Common mistakes people make when thinking about decision theory

Here's a few more from my list:

Answering "The right solution to this decision problem is X" (and seemly being satisfied with that) when the answer that's generally wanted is of the form "Y is the right decision theory, and here's why Y gives the right answers to this and other tricky decision problems".

Taking speculative ideas too seriously and trying to apply them to real life before the necessary details have been worked out.

Doing decision theory research might be a mistake in itself, if your goal is a positive Singularity and not advancing decision theory per se or solving interesting puzzles. (I had a philosophical interest in decision theory before I came to OB/LW. Cousin_it sees it mainly as a source of cool math problems. So both of us are excused. :)

[-][anonymous]14y60

Doing decision theory research might be a mistake in itself, if your goal is a positive Singularity and not advancing decision theory per se or solving interesting puzzles.

Isn't it sort of a moral imperative to familiarize oneself with the foundations of decision theory? It seems sort of important for understanding the foundations of epistemology, morality, ontology of agency, et cetera, which are things it'd be helpful to understand if you were trying to be morally justified. I guess this is to some extent what you meant by "philosophical interest"? -- Will Newsome on Luke's computer

[-]cousin_it14y10

The first one is a perfect fit, I've seen many people get stuck in exactly that way. Thanks!

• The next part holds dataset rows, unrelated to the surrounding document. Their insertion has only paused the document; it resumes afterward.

Relaxed structures: MgCNi3

In MgCNi3, every Mg atom was replaced by Li, Ca, Zn or Cd. Each began in the structure of MgCNi3, and the atoms and the lattice relaxed within its symmetry.

LiCNi3 (Pm-3m), spin-polarized, relaxed in LDA (VASP):
{"group": "Pm-3m", "cell": {"a": 3.674}, "sites": [["C", "1b", 0.5, 0.5, 0.5], ["Li", "1a", 0, 0, 0], ["Ni", "3c", 0, 0.5, 0.5]]}

CaCNi3 (Pm-3m), spin-polarized, unstable to distortion according to a learned potential, relaxed in LDA (VASP):
{"group": "Pm-3m", "cell": {"a": 3.86}, "sites": [["C", "1b", 0.5, 0.5, 0.5], ["Ca", "1a", 0, 0, 0], ["Ni", "3c", 0, 0.5, 0.5]]}

ZnCNi3 (Pm-3m), relaxed in LDA (VASP):
{"group": "Pm-3m", "cell": {"a": 3.689}, "sites": [["C", "1b", 0.5, 0.5, 0.5], ["Ni", "3c", 0, 0.5, 0.5], ["Zn", "1a", 0, 0, 0]]}

CdCNi3 (Pm-3m), relaxed in LDA (VASP):
{"group": "Pm-3m", "cell": {"a": 3.777}, "sites": [["C", "1b", 0.5, 0.5, 0.5], ["Cd", "1a", 0, 0, 0], ["Ni", "3c", 0, 0.5, 0.5]]}

LiCNi3 (Pm-3m), held on the lattice of MgCNi3, spin-polarized, relaxed in PBE (GPAW):
{"group": "Pm-3m", "cell": {"a": 3.819}, "sites": [["C", "1b", 0.5, 0.5, 0.5], ["Li", "1a", 0, 0, 0], ["Ni", "3c", 0, 0.5, 0.5]]}

LiCNi3 (Pm-3m), held on the lattice of MgCNi3, spin-polarized, relaxed in LDA (VASP):
{"group": "Pm-3m", "cell": {"a": 3.739}, "sites": [["C", "1b", 0.5, 0.5, 0.5], ["Li", "1a", 0, 0, 0], ["Ni", "3c", 0, 0.5, 0.5]]}

Relaxed point defects in Li2MgSiO4 (Pc)

Each is one defect in a periodic cell, named by the atoms that it adds and removes. Nearby atoms may have rearranged, and its site needn't be the most stable one. Unless it was free, the lattice is the bulk crystal's, which may come from another functional.

One O vacancy (Li32Mg16O63Si16), relaxed in r2SCAN:
127
Lattice="-9.7982 0 6.2326 19.6215 0 0.0352 9.7856 10.6828 -12.4828" pbc="T T T"
Li 7.352 9.713 -9.373
Li 12.233 9.736 -9.37
Li 17.166 9.72 -9.359
Li 22.079 9.726 -9.353
O 9.32 9.705 -9.15
O 14.216 9.713 -9.131
O 19.131 9.707 -9.127
O 24.04 9.709 -9.118
Li 7.356 7.183 -7.796
Li 12.261 7.194 -7.793
Li 17.162 7.188 -7.779
Li 22.074 7.187 -7.77
O 9.342 7.378 -7.818
O 14.247 7.377 -7.807
O 19.149 7.375 -7.794
O 24.052 7.374 -7.789
Si 4.941 8.928 -7.808
Si 9.85 8.935 -7.803
Si 14.755 8.933 -7.79
Si 19.663 8.927 -7.785
O 6.575 8.967 -7.79
O 11.485 8.979 -7.784
O 16.39 8.979 -7.777
O 21.297 8.975 -7.773
O 4.404 9.703 -6.459
O 9.313 9.703 -6.452
O 14.231 9.705 -6.436
O 19.134 9.697 -6.432
Li 4.915 6.301 -6.255
Li 9.815 6.316 -6.253
Li 14.721 6.304 -6.239
Li 19.629 6.301 -6.228
Mg 2.445 9.788 -6.227
Mg 7.355 9.784 -6.219
Mg 12.271 9.79 -6.209
Mg 17.172 9.781 -6.19
O 6.88 6.309 -6.021
O 11.779 6.321 -6.016
O 16.684 6.316 -6.005
O 21.595 6.317 -5.997
O 13.944 7.049 -4.657
Si 2.501 7.098 -4.688
O 4.136 7.051 -4.674
Si 7.405 7.094 -4.679
O 9.041 7.051 -4.666
Si 12.31 7.1 -4.672
Si 17.214 7.092 -4.66
O 6.892 8.647 -4.696
O 16.702 8.644 -4.674
O 1.987 8.651 -4.706
O 11.801 8.654 -4.688
Li 0.003 8.832 -4.683
Li 4.904 8.84 -4.677
Li 9.815 8.841 -4.676
Li 14.721 8.838 -4.658
O 18.849 7.045 -4.648
O 1.969 6.325 -3.338
O 6.876 6.324 -3.326
O 11.777 6.327 -3.321
O 16.682 6.318 -3.31
Li 2.473 4.379 -3.142
Li 7.377 4.372 -3.121
Li 12.271 4.383 -3.115
Li 17.178 4.377 -3.108
Mg 0.01 6.241 -3.105
Mg 4.917 6.241 -3.096
Mg 14.723 6.239 -3.078
Mg 9.82 6.255 -3.083
O 4.437 4.362 -2.905
O 9.347 4.376 -2.893
O 14.235 4.361 -2.882
O 19.144 4.364 -2.877
Li 2.464 1.844 -1.573
O 4.448 2.029 -1.578
O 9.349 2.039 -1.578
O 14.255 2.028 -1.556
Si 0.058 3.586 -1.573
O 1.692 3.634 -1.562
Si 4.959 3.583 -1.559
Li 7.36 1.845 -1.546
Li 12.246 1.836 -1.546
Li 17.181 1.842 -1.516
O 19.169 2.031 -1.55
O 6.593 3.634 -1.538
Si 9.868 3.589 -1.548
O 11.502 3.635 -1.531
Si 14.77 3.581 -1.54
O 16.404 3.627 -1.53
O -0.472 4.356 -0.218
O 4.421 4.354 -0.208
O 9.33 4.359 -0.2
O 14.249 4.353 -0.185
Li -0.015 0.928 -0.063
Li 4.912 0.963 -0.006
Li 9.828 0.963 -0.012
Li 14.772 0.974 0.027
Mg -2.438 4.425 0.02
Mg 2.466 4.447 0.015
Mg 7.372 4.441 0.036
Mg 12.29 4.44 0.046
O 1.94 0.983 0.21
O 6.876 0.976 0.23
O 11.789 0.98 0.235
O 16.765 0.984 0.262
O 1.966 3.318 1.536
Si -2.235 1.731 1.588
O 4.104 1.702 1.582
O 9.047 1.711 1.577
O 13.957 1.707 1.594
Si 2.469 1.759 1.558
Si 7.412 1.756 1.57
Si 12.324 1.756 1.578
O -2.829 3.289 1.555
O 6.897 3.308 1.557
O 11.811 3.31 1.564
Li -4.844 3.471 1.56
Li 4.912 3.492 1.572
Li 9.831 3.497 1.576
Li 0.008 3.61 1.569
O -2.9 0.971 2.926
O 1.898 0.995 2.893
O 6.882 0.983 2.921
O 11.785 0.983 2.927
Mg -4.858 0.902 3.125
Mg -0.088 0.925 3.078
Mg 4.924 0.902 3.15
Mg 9.829 0.9 3.15

Relaxed surfaces of CrTiTa6P8 (Cmm2)

Miller indices refer to the conventional cell with roughly a = 6.5 Å, b = 6.6 Å, c = 11.1 Å. A slab's termination, or an adsorbate's site, needn't be the most stable one. Unless it was free, the lattice is the bulk crystal's, which may come from another functional.

A (001) slab (1 Cr, 8 P, 6 Ta and 1 Ti atoms), relaxed in RPBE with the first 10 atoms held:
16
Lattice="4.7006 0 0 -0.022 4.7006 0 0 0 24.4409" pbc="T T F"
Ti 2.339 2.35 6.337
Cr 0 0 6.6
P 2.35 0 6.987
P -0.011 2.35 6.987
Ta 1.176 1.182 8.979
Ta 3.502 3.519 8.979
P 3.524 1.171 9.947
P 1.155 3.529 9.947
Ta 2.35 0 11.869
Ta -0.011 2.35 11.869
P 0 0 12.857
P 2.339 2.35 12.854
Ta 3.52 1.175 14.783
Ta 1.159 3.525 14.783
P 1.169 1.175 15.774
P 3.509 3.526 15.774

A (001) slab (1 Cr, 8 P, 6 Ta and 1 Ti atoms), relaxed in RPBE with the first 10 atoms held:
16
Lattice="4.7006 0 0 -0.022 4.7006 0 0 0 24.4409" pbc="T T F"
P 1.171 1.176 6.181
P 3.508 3.524 6.181
Ta 3.522 1.173 7.171
Ta 1.157 3.528 7.171
P 0 0 9.11
P 2.339 2.35 9.095
Ta 2.35 0 10.072
Ta -0.011 2.35 10.072
P 3.524 1.171 11.994
P 1.155 3.529 11.994
Ta 1.166 1.171 12.988
Ta 3.513 3.529 12.988
P 2.35 0 14.974
P -0.011 2.35 14.974
Cr 0 0 15.355
Ti 2.339 2.35 15.622

A (001) slab with N added as an adsorbate (2 Cr, 1 N, 16 P, 12 Ta and 2 Ti atoms), relaxed in RPBE with the first 20 atoms held:
33
Lattice="4.6786 4.7006 0 -4.7227 4.7006 0 0 0 24.4409" pbc="T T F"
P 1.171 1.176 6.181
P -1.193 3.524 6.181
P 3.508 3.524 6.181
P 1.149 5.877 6.181
Ta -1.179 1.173 7.171
Ta -3.544 3.528 7.171
Ta 1.157 3.528 7.171
Ta -1.201 5.874 7.171
P 0 0 9.11
P -2.361 2.35 9.095
P 2.339 2.35 9.095
P -0.022 4.701 9.11
Ta -0.011 2.35 10.072
Ta -2.372 4.701 10.072
Ta 2.328 4.701 10.072
Ta -0.033 7.051 10.072
P -1.177 1.171 11.994
P -3.546 3.529 11.994
P 1.155 3.529 11.994
P -1.199 5.872 11.994
Ta 1.154 5.882 12.911
Ta 1.174 1.179 13.017
Ta -1.185 3.532 13.04
Ta 3.501 3.517 12.963
P 2.217 4.724 14.819
P -0.009 6.939 14.819
P 0.02 2.298 15.042
P -2.425 4.731 15.042
Cr -0.059 4.664 15.405
Cr 4.507 4.528 15.636
Ti 2.297 7.031 15.631
Ti 2.471 2.482 15.798
N 3.71 3.727 16.87

A (001) slab with N added as an adsorbate (2 Cr, 1 N, 16 P, 12 Ta and 2 Ti atoms), relaxed in RPBE with the first 20 atoms held:
33
Lattice="4.6786 4.7006 0 -4.7227 4.7006 0 0 0 24.4409" pbc="T T F"
P 1.171 1.176 6.181
P -1.193 3.524 6.181
P 3.508 3.524 6.181
P 1.149 5.877 6.181
Ta -1.179 1.173 7.171
Ta -3.544 3.528 7.171
Ta 1.157 3.528 7.171
Ta -1.201 5.874 7.171
P 0 0 9.11
P -2.361 2.35 9.095
P 2.339 2.35 9.095
P -0.022 4.701 9.11
Ta -0.011 2.35 10.072
Ta -2.372 4.701 10.072
Ta 2.328 4.701 10.072
Ta -0.033 7.051 10.072
P -1.177 1.171 11.994
P -3.546 3.529 11.994
P 1.155 3.529 11.994
P -1.199 5.872 11.994
Ta 1.185 1.19 12.962
Ta -1.198 3.519 12.994
Ta 3.494 3.51 12.962
Ta 1.154 5.882 12.994
P -0.016 2.358 14.94
P -2.365 4.696 14.94
P 2.321 4.705 14.94
P -0.028 7.044 14.94
Cr -0.022 4.701 15.387
Ti -2.361 2.35 15.648
Ti 2.339 2.35 15.584
Cr 0 0 15.714
N 0 0 17.29

A (001) slab (2 Cr, 16 P, 12 Ta and 2 Ti atoms), relaxed in RPBE with the first 20 atoms held:
32
Lattice="4.6786 4.7006 0 -4.7227 4.7006 0 0 0 24.4409" pbc="T T F"
P 1.171 1.176 6.181
P -1.193 3.524 6.181
P 3.508 3.524 6.181
P 1.149 5.877 6.181
Ta -1.179 1.173 7.171
Ta -3.544 3.528 7.171
Ta 1.157 3.528 7.171
Ta -1.201 5.874 7.171
P 0 0 9.11
P -2.361 2.35 9.095
P 2.339 2.35 9.095
P -0.022 4.701 9.11
Ta -0.011 2.35 10.072
Ta -2.372 4.701 10.072
Ta 2.328 4.701 10.072
Ta -0.033 7.051 10.072
P -1.177 1.171 11.994
P -3.546 3.529 11.994
P 1.155 3.529 11.994
P -1.199 5.872 11.994
Ta 1.166 1.172 12.986
Ta -1.188 3.529 12.987
Ta 3.515 3.531 12.985
Ta 1.143 5.871 12.985
P -0.015 2.346 14.973
P -2.377 4.696 14.973
P 2.326 4.696 14.971
P -0.037 7.048 14.971
Cr -0.026 4.696 15.347
Cr 4.675 4.697 15.352
Ti 2.334 2.345 15.624
Ti 2.313 7.047 15.626

Relaxed structures: LaScZn2

In LaScZn2, every Zn atom was replaced by Al, Cu or Ga. Each began in the structure of LaScZn2, and the atoms and the lattice relaxed within its symmetry.

LaScZn2 (P4/mmm), relaxed in BEEF-vdW (VASP):
{"group": "P4/mmm", "cell": {"a": 3.52, "c": 7.34}, "sites": [["La", "1a", 0, 0, 0], ["Sc", "1b", 0, 0, 0.5], ["Zn", "2h", 0.5, 0.5, 0.2963]]}

LaScZn2 (P4/mmm), relaxed in HSE06 (our DFT code):
{"group": "P4/mmm", "cell": {"a": 3.521, "c": 7.319}, "sites": [["La", "1a", 0, 0, 0], ["Sc", "1b", 0, 0, 0.5], ["Zn", "2h", 0.5, 0.5, 0.2971]]}

LaScAl2 (P4/mmm), relaxed in BEEF-vdW (VASP):
{"group": "P4/mmm", "cell": {"a": 3.586, "c": 7.238}, "sites": [["Al", "2h", 0.5, 0.5, 0.2941], ["La", "1a", 0, 0, 0], ["Sc", "1b", 0, 0, 0.5]]}

LaScCu2 (P4/mmm), relaxed in PBEsol (our DFT code):
{"group": "P4/mmm", "cell": {"a": 3.314, "c": 7.06}, "sites": [["Cu", "2h", 0.5, 0.5, 0.3022], ["La", "1a", 0, 0, 0], ["Sc", "1b", 0, 0, 0.5]]}

LaScCu2 (P4/mmm), relaxed in BEEF-vdW (VASP):
{"group": "P4/mmm", "cell": {"a": 3.409, "c": 7.178}, "sites": [["Cu", "2h", 0.5, 0.5, 0.3002], ["La", "1a", 0, 0, 0], ["Sc", "1b", 0, 0, 0.5]]}

LaScCu2 (P4/mmm), relaxed in r2SCAN+SOC (our DFT code):
{"group": "P4/mmm", "cell": {"a": 3.353, "c": 7.156}, "sites": [["Cu", "2h", 0.5, 0.5, 0.3043], ["La", "1a", 0, 0, 0], ["Sc", "1b", 0, 0, 0.5]]}

LaScCu2 (P4/mmm), relaxed in HSE06 (our DFT code):
{"group": "P4/mmm", "cell": {"a": 3.427, "c": 7.076}, "sites": [["Cu", "2h", 0.5, 0.5, 0.3011], ["La", "1a", 0, 0, 0], ["Sc", "1b", 0, 0, 0.5]]}

LaScGa2 (P4/mmm), relaxed in BEEF-vdW (VASP):
{"group": "P4/mmm", "cell": {"a": 3.569, "c": 7.184}, "sites": [["Ga", "2h", 0.5, 0.5, 0.2926], ["La", "1a", 0, 0, 0], ["Sc", "1b", 0, 0, 0.5]]}

LaScCu2 (P4/mmm), held on the lattice of LaScZn2, relaxed in r2SCAN (our DFT code):
{"group": "P4/mmm", "cell": {"a": 3.491, "c": 7.262}, "sites": [["Cu", "2h", 0.5, 0.5, 0.3088], ["La", "1a", 0, 0, 0], ["Sc", "1b", 0, 0, 0.5]]}

LaScCu2 (P4/mmm), held on the lattice of LaScZn2, relaxed in PBEsol (our DFT code):
{"group": "P4/mmm", "cell": {"a": 3.433, "c": 7.211}, "sites": [["Cu", "2h", 0.5, 0.5, 0.3065], ["La", "1a", 0, 0, 0], ["Sc", "1b", 0, 0, 0.5]]}

LaScCu2 (P4/mmm), held on the lattice of LaScZn2, relaxed in BEEF-vdW (VASP):
{"group": "P4/mmm", "cell": {"a": 3.52, "c": 7.34}, "sites": [["Cu", "2h", 0.5, 0.5, 0.3024], ["La", "1a", 0, 0, 0], ["Sc", "1b", 0, 0, 0.5]]}

LaScCu2 (P4/mmm), held on the lattice of LaScZn2, relaxed in r2SCAN+SOC (our DFT code):
{"group": "P4/mmm", "cell": {"a": 3.489, "c": 7.266}, "sites": [["Cu", "2h", 0.5, 0.5, 0.3087], ["La", "1a", 0, 0, 0], ["Sc", "1b", 0, 0, 0.5]]}

LaScCu2 (P4/mmm), held on the lattice of LaScZn2, relaxed in HSE06 (our DFT code):
{"group": "P4/mmm", "cell": {"a": 3.52, "c": 7.325}, "sites": [["Cu", "2h", 0.5, 0.5, 0.3049], ["La", "1a", 0, 0, 0], ["Sc", "1b", 0, 0, 0.5]]}
Relaxed surfaces of VN (P-6m2)

Miller indices refer to the conventional cell with roughly a = 2.7 Å, c = 2.6 Å. A slab's termination, or an adsorbate's site, needn't be the most stable one. Unless it was free, the lattice is the bulk crystal's, which may come from another functional.

A (10-10) slab (4 N and 4 V atoms), relaxed in RPBE with the first 4 atoms held:
8
Lattice="2.6603 0 0 0 2.7564 0 0 0 22.517" pbc="T T F"
V 0 0 6.085
N 1.33 1.378 6.774
V 0 1.378 8.417
N 1.33 0 9.213
V 0 0 10.816
N 1.33 1.378 11.595
V 0 1.378 13.258
N 1.33 0 13.854

A (10-10) slab with N added as an adsorbate (25 N and 24 V atoms), relaxed in RPBE with the first 24 atoms held:
49
Lattice="2.6603 5.5128 0 -5.3207 5.5128 0 0 0 22.517" pbc="T T F"
N -1.33 2.756 6.166
N 1.33 2.756 6.166
N -3.991 5.513 6.166
N -1.33 5.513 6.166
N 1.33 5.513 6.166
N -1.33 8.269 6.166
V 0 1.378 6.763
V -2.66 4.135 6.763
V 0 4.135 6.763
V -2.66 6.891 6.763
V 0 6.891 6.763
V -2.66 9.647 6.763
N -1.33 1.378 8.417
N -3.991 4.135 8.417
N -1.33 4.135 8.417
N 1.33 4.135 8.417
N -3.991 6.891 8.417
N -1.33 6.891 8.417
V 0 0 9.213
V -2.66 2.756 9.213
V 0 2.756 9.213
V -2.66 5.513 9.213
V 0 5.513 9.213
V -2.66 8.269 9.213
N -1.321 2.761 10.795
N -3.985 5.494 10.845
N -1.333 5.512 10.827
N 1.321 5.508 10.795
N -3.987 8.27 10.827
N -1.336 8.288 10.845
V 0.008 1.369 11.575
V -2.633 4.141 11.596
V -2.66 6.891 11.642
V -0.008 6.901 11.575
V -2.688 9.641 11.596
V 0 4.135 11.654
N -1.33 1.378 12.989
N -1.351 4.107 13.306
N 1.351 4.162 13.306
N -4.013 6.851 13.353
N -1.308 6.931 13.353
V -2.781 5.379 13.902
V -2.54 8.403 13.902
V -0.073 2.666 13.985
V 0.073 5.603 13.985
V -2.578 2.69 14.097
V 2.578 5.58 14.097
N -3.991 4.135 14.731
N -1.33 1.378 15.118

A (10-10) slab (24 N and 24 V atoms), relaxed in RPBE with the first 24 atoms held:
48
Lattice="2.6603 5.5128 0 -5.3207 5.5128 0 0 0 22.517" pbc="T T F"
N -1.33 2.756 6.166
N 1.33 2.756 6.166
N -3.991 5.513 6.166
N -1.33 5.513 6.166
N 1.33 5.513 6.166
N -1.33 8.269 6.166
V 0 1.378 6.763
V -2.66 4.135 6.763
V 0 4.135 6.763
V -2.66 6.891 6.763
V 0 6.891 6.763
V -2.66 9.647 6.763
N -1.33 1.378 8.417
N -3.991 4.135 8.417
N -1.33 4.135 8.417
N 1.33 4.135 8.417
N -3.991 6.891 8.417
N -1.33 6.891 8.417
V 0 0 9.213
V -2.66 2.756 9.213
V 0 2.756 9.213
V -2.66 5.513 9.213
V 0 5.513 9.213
V -2.66 8.269 9.213
N -1.328 2.749 10.846
N 1.332 2.779 10.814
N -3.986 5.507 10.803
N -1.332 5.49 10.814
N 1.328 5.52 10.846
N -1.335 8.275 10.803
V 0.031 1.386 11.567
V -2.673 4.124 11.624
V 0 4.135 11.638
V -2.66 6.891 11.589
V -0.031 6.883 11.567
V -2.648 9.658 11.624
N -4.007 6.906 13.189
N -1.314 6.876 13.189
N -3.991 4.135 13.253
N -1.345 4.111 13.407
N 1.345 4.158 13.406
V -0.031 0.085 13.949
V -0.064 2.668 13.935
V -2.691 5.573 13.914
V 0.064 5.602 13.935
V -2.63 8.209 13.914
V 0.031 8.184 13.949
N -1.33 1.378 14.689

Relaxed crystal structures

Y2TeS2 (Immm), relaxed in r2SCAN+rVV10:
{"group": "Immm", "cell": {"a": 4.179, "b": 5.343, "c": 13.375}, "sites": [["Y", "4i", 0, 0, 0.1668], ["Te", "2b", 0, 0.5, 0.5], ["S", "4j", 0.5, 0, 0.2981]]}

Y2TeS2 (P-3m1), no spin, relaxed in r2SCAN+rVV10:
{"group": "P-3m1", "cell": {"a": 4.461, "c": 7.632}, "sites": [["Y", "2d", "1/3", "2/3", 0.2679], ["S", "2d", "1/3", "2/3", 0.6343], ["Te", "1a", 0, 0, 0]]}

Zn2TeSe (P3m1), relaxed in r2SCAN+rVV10:
{"group": "P3m1", "cell": {"a": 4.139, "c": 6.809}, "sites": [["Zn", "1b", "1/3", "2/3", 0], ["Se", "1b", "1/3", "2/3", 0.3587], ["Zn", "1c", "2/3", "1/3", 0.4679], ["Te", "1c", "2/3", "1/3", 0.8549]]}

Relaxed structures: HfSnO4

In HfSnO4, every Sn atom was replaced by Si, Ge or Zr. Each began in the structure of HfSnO4, and the atoms and the lattice relaxed within its symmetry.

HfSiO4 (P-4m2), unstable to distortion according to a learned potential, relaxed in PBE (GPAW):
{"group": "P-4m2", "cell": {"a": 3.346, "c": 5.59}, "sites": [["Hf", "1a", 0, 0, 0], ["O", "2g", 0, 0.5, 0.1815], ["O", "2g", 0, 0.5, 0.6325], ["Si", "1c", 0.5, 0.5, 0.5]]}

HfGeO4 (P-4m2), held on the lattice of HfSnO4, relaxed in PBE (GPAW):
{"group": "P-4m2", "cell": {"a": 3.598, "c": 5.396}, "sites": [["Ge", "1c", 0.5, 0.5, 0.5], ["Hf", "1a", 0, 0, 0], ["O", "2g", 0, 0.5, 0.1727], ["O", "2g", 0, 0.5, 0.6594]]}

Relaxed surfaces of MgPt3O6 (Cmmm)

Miller indices refer to the conventional cell with roughly a = 7.1 Å, b = 9.9 Å, c = 3.2 Å. A slab's termination, or an adsorbate's site, needn't be the most stable one. Unless it was free, the lattice is the bulk crystal's, which may come from another functional.

A (021) slab (4 Mg, 24 O and 12 Pt atoms), relaxed in r2SCAN:
40
Lattice="6.8767 0 0 -3.217 6.0778 0 0 0 23.7261" pbc="T T F"
O 1.638 1.389 7.134
O 3.199 3.98 7.134
O 0.223 4.007 7.376
Pt 3.315 2.144 7.786
Pt 0.042 2.082 7.901
Mg -1.561 5.08 7.948
Pt 1.839 5.066 7.901
O 6.72 0.094 8.425
O 3.489 0.276 8.515
O 5.048 2.865 8.515
O 0.131 2.266 9.916
O 1.718 4.902 9.916
O -1.383 4.973 10.013
Pt 3.451 0.005 10.523
Pt 1.84 3.033 10.513
Pt 5.27 3.025 10.523
Mg -3.182 6.057 10.52
O 5.077 1.084 11.074
O 1.971 1.192 11.188
O 3.528 3.779 11.188
O -1.346 3.189 12.538
O 0.212 5.776 12.538
O -2.894 5.883 12.653
Pt 1.949 0.885 13.203
Mg 5.365 0.91 13.207
Pt 0.343 3.934 13.213
Pt 3.789 3.942 13.203
O 3.565 1.994 13.713
O 0.465 2.065 13.81
O 2.052 4.701 13.81
O 1.911 0.613 15.211
O 4.012 4.102 15.211
O 5.556 0.795 15.301
Pt 0.343 1.901 15.825
Mg 3.743 1.887 15.778
Pt 2.14 4.885 15.825
Pt -1.133 4.823 15.94
O 1.96 2.961 16.35
O -1.016 2.987 16.592
O 0.544 5.579 16.592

[-]patrickscottshields14y30

My education in decision theory has been fairly informal so far, and I've had trouble understanding some of your recent technical posts because I've been uncertain about what assumptions you've made. I think more explicitly stating your assumptions could lessen the frequency of arguments about assumptions by decreasing the frequency of readers mistakenly believing you've made different assumptions. It could also decrease inquiries about your assumptions, like the one I made on your post on the limited predictor problem.

One way to do this could be to, in your posts, link to other works that define your assumptions. Such links could also function to connect less-experienced readers with relevant background reading.

[-]cousin_it14y30

Do you understand these posts now, or do you have any other questions about them? I'll be glad to answer your questions and use that to learn how to communicate more clearly.

[-]patrickscottshields14y20

I have several questions. I hadn't asked them because I thought I should do more research before taking up your time. Here are some examples:

What does it mean to solve the limited predictor problem? In what form should a solution be—an agent program?
What is a decision, more formally? I'm familiar with the precondition/effect paradigm of classical AI planning but I've had trouble conceptualizing Newcomb's problem in that paradigm.
What, formally, is an agent? What parameters/inputs do your agent programs take?
What does it mean for an agent prove a theorem in some abstract formal system S?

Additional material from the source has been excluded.